The married couple spoke to “Wisconsin Today” about the ways that they try to lessen their farm’s environmental impacts.
Coexisting with wildlife
Valerie said impacts from wild animals — including wolves, coyotes, foxes and cranes — can be minimized. She is sponsoring a resolution with Wisconsin Conservation Congress that would change the way the state compensates farmers when wolves kill livestock.
Currently, the state pays farmers when wolves kill their livestock. Dantoin Adamski would like compensation after a first wolf kill to depend on whether the farmer took steps to protect their livestock.
“We just want to make sure that farmers, if they do have wolf predation on their farm, to take care of it and do something different, so the wolves just don’t keep coming back for a snack,” Dantoin Adamski said. “It’s not fair to blame the wolf if the farmer is doing less than good husbandry practices and letting the wolves come in and take livestock. And so this is an effort to have the wolves be accountable, but also the farmers be accountable.”
Adamski added that Full Circle Farm tries to be welcoming to wildlife by creating buffer zones around the farm and habitat within it where wildlife can thrive. These areas create space for grassland bird species, which are some of the animals that suffer the most from modern agricultural practices.
“We have continuously seen bobolinks and meadowlarks and other grassland birds on our grazing pastures,” Adamski said. “We’re interested in enrolling in a program to even further enhance the wildlife habitat, or the grassland bird population on our farms by the practices of managed grazing.”
Managed grazing
Managed grazing is one of the main ways that Full Circle Farm tries to keep its agricultural footprint light.
“We use no antibiotics or hormones. We don’t use herbicides or pesticides,” Dantoin Adamski said. “That’s pretty easy to do when you’re using managed grazing, which simply means planting really healthy, lush pasture crops of clovers, alfalfa and various grasses, and that’s what the cattle eat.”

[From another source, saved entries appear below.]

# The electronic structure of KV12Ag2Au9O36, state by state

The nominal charges in KV12Ag2Au9O36 are K +1, V +5, Ag +1, Au +1 and O -2. A search with a learned interatomic potential found its low states, of which a few were chosen to stand for the rest. The states were relaxed in DFT (VASP 6.6.1, r²SCAN+rVV10, PAW, a cutoff of 600 eV, no spin-orbit coupling and no U), keeping their symmetry. They were picked by the potential's energies, as the lowest states of the close polymorphs and of some unlike ones, with samples of the orderings, so some low states are left out. The relaxations used a coarser k-mesh than the final energies and bands. A structure is given by its space group, its conventional cell in Å and degrees, and one atom of each site, with its Wyckoff position and fractional coordinates. Wave vectors and meshes refer to the primitive cell that was calculated, which isn't always the one printed. An atom's neighbours are those within 1.2 times the distance of its nearest, with each distance scaled by the two atoms' covalent radii, and any within the sum of those radii.

F1-1, one ordering of polymorph F1, has 60 atoms in the cell that was calculated.
Its relaxation, from the learned potential's structure, with the volume in Å³/atom, the pressure in GPa, the largest force in eV/Å and the energy in meV/atom above the last step's:
14.631 -0.83 0.469 +1.99
14.377 +0.01 0.435 +0.97
14.307 +0.08 0.178 +0.53
14.368 -0.14 0.120 +0.12
14.353 +0.03 0.085 +0.12
14.350 -0.04 0.025 0.00
Relaxed:
P-1; a 8.278, b 8.282, c 13.222, α 97.5, β 103.1, γ 98.3
K 1f 0.500 0.000 0.500
V 2i 0.672 0.722 0.839
V 2i 0.995 0.947 0.160
V 2i 0.163 0.233 0.343
V 2i 0.498 0.441 0.656
V 2i 0.343 0.383 0.840
V 2i 0.837 0.894 0.344
Ag 2i 0.161 0.661 0.500
Au 2i 0.402 0.904 0.741
Au 1d 0.500 0.000 0.000
Au 2i 0.913 0.426 0.255
Au 2i 0.165 0.660 0.002
Au 2i 0.758 0.258 0.741
O 2i 0.544 0.862 0.877
O 2i 0.265 0.954 0.607
O 2i 0.490 0.539 0.796
O 2i 0.879 0.002 0.063
     1.317792550  5.076567335 15.263315277     0.000033581  0.000015566  0.065508489
  length of vectors
     7.365929965 11.381104272 16.139296959     0.138898429  0.094723577  0.065508500

VASP's OUTCAR for polymorph S5, relaxed in r2SCAN+D3(BJ)
  FREE ENERGIE OF THE ION-ELECTRON SYSTEM (eV)
  ---------------------------------------------------
  free  energy   TOTEN  =      -625.51009163 eV
  energy  without entropy=     -625.51009163  energy(sigma->0) =     -625.51009163
 Edisp (eV)   -6.51227
  in kB      -0.97225    -0.48963    -0.39315    -0.01157     0.03555    -0.02446
  external pressure =       -0.62 kB  Pullay stress =        0.00 kB
 VOLUME and BASIS-vectors are now :
 -----------------------------------------------------------------------------
  energy-cutoff  :      600.00
  volume of cell :     1240.55
      direct lattice vectors                 reciprocal lattice vectors
     7.394430834  0.001794004  0.002456477     0.135243912 -0.029936965  0.000796897
     2.453836711 11.085364737 -0.005391579    -0.000011290  0.090196021 -0.031885337
     1.095000148  5.349608999 15.132381540    -0.000021958  0.000036996  0.066071961
  length of vectors
     7.394431460 11.353706664 16.087458247     0.138519936  0.095666071  0.066071975

VASP's OUTCAR for polymorph S5, relaxed in r2SCAN+D4
  FREE ENERGIE OF THE ION-ELECTRON SYSTEM (eV)
  ---------------------------------------------------
  free  energy   TOTEN  =      -624.22756394 eV
  energy  without entropy=     -624.22756394  energy(sigma->0) =     -624.22756394
  Edisp (eV):   -5.16521
  in kB      -4.69367    -4.18341    -4.27017     0.01157    -0.03237     0.05299
  external pressure =       -4.38 kB  Pullay stress =        0.00 kB
 VOLUME and BASIS-vectors are now :
 -----------------------------------------------------------------------------
  energy-cutoff  :      600.00
  volume of cell :     1262.83
      direct lattice vectors                 reciprocal lattice vectors
     7.425461960 -0.000289142 -0.002784861     0.134670830 -0.029756286  0.000621829
     2.456743176 11.118779788  0.003125822    -0.000008327  0.089948633 -0.031540612
     1.114571480  5.363987202 15.296914250     0.000024519 -0.000023798  0.065379220
  length of vectors
     7.425462488 11.386960120 16.248391116     0.137920469  0.095318240  0.065379229

VASP's OUTCAR for polymorph S5, relaxed in r2SCAN+rVV10
  FREE ENERGIE OF THE ION-ELECTRON SYSTEM (eV)
  ---------------------------------------------------
  free  energy   TOTEN  =      -607.63506268 eV

# Valence photoemission: Li5H2NO2, polymorph S26

The nominal charges in Li5H2NO2 are Li +1, H +1, N -3 and O -2.

An X-ray ejects a valence electron from close to a nucleus, where its orbital is much as in the free atom. So the spectrum is the density of filled states, with each element's s, p, d and f parts weighted by that atomic shell's cross-section: I(E) = Σ (σ/s) × D(E), with s the share that is explained below. The weights fall at different rates as the photons harden, so two photon energies tell the orbitals apart.

The states are from r²SCAN, at a cutoff of 500 eV, on the structure that r²SCAN+rVV10 relaxed, and are repeated in LAK, a meta-GGA of another design, for an error bar. Their energies are Kohn–Sham levels, which put localised bands at too small a binding energy. Spin–orbit splitting, satellites, lifetimes and the angle of emission are left out. Spectra are broadened to 0.6 eV at half height.

A cross-section is for a whole electron, while D(E) counts only the part of each state that lies inside the atoms' spheres. So each cross-section is divided by the share of the free atom's orbital that lies inside the same sphere. That is rough where the share is small, as for a cation's empty outer shells.

Nothing bound by more than 34 eV is shown.

Polymorph S26 has the space group P1 and 60 atoms in its cell.

For reference, Li2O and LiH2N are relaxed in the same way and put through the same calculation. They made up the lowest mixture of competing phases at 0 K in the learned potential of the structure search. DFT may favour another mixture, so a sample that split could hold other phases, with other spectra.

The cross-sections are calculated for free atoms in their ground configurations, in the Hartree–Fock–Slater model, without relativity. For each electron of a shell l they are σ = (4π²αω/3)[l R(l − 1)² + (l + 1) R(l + 1)²]/(2l + 1), with R the radial dipole integral to the continuum. Each orbital is given the cross-section of the element's outermost shell of that kind. Where the filled s or p shell beneath is in the valence too, states within 6 eV of that deep band's peak are given the deep shell's cross-section instead. A d or f part with no such shell in the valence is mostly the neighbours' tails, and gets no weight.

| Shell | Level in the free atom (eV) | Barns per electron at 1.5 keV | Barns per electron at 6 keV | Radius set for the sphere (Å) | Share inside it |
| --- | --- | --- | --- | --- | --- |
| H 1s | -13.6 | 2.94 | 0.0263 | 0.6 | 0.396 |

Dantoin Adamski said this is different from conventional beef farming. There, cattle might be housed with a concrete floor and fed in a bunk feeder.
“We know that cattle have four feet. They can walk — let them go out in the field, harvest their own food, and then also deposit their manure out there,” she said. “So, we have way less manure handling than a conventional farm that has to have either a manure lagoon and then spread that poop in the fall after or early in spring.”
Community building
The farm has worked to maximize its sustainability efforts through collaboration. It participates in a community-supported agriculture venture — commonly known as a CSA — with several other nearby farms.
“Farmers have a good way of producing, but not always the best way of distributing and getting produce to market,” Rick said.
So, the farms partnered to share resources, creating the SLO Farmers Cooperative.
“We are teaming up with other farms … so that we’re not competing with each other, because then that only drives prices lower for us, and we don’t want to have higher prices for our customers,” Valerie said. “So, we talk about a value chain. Instead of a food chain, it’s a value chain where everybody gets the right value that’s appropriate for their place in the food system.”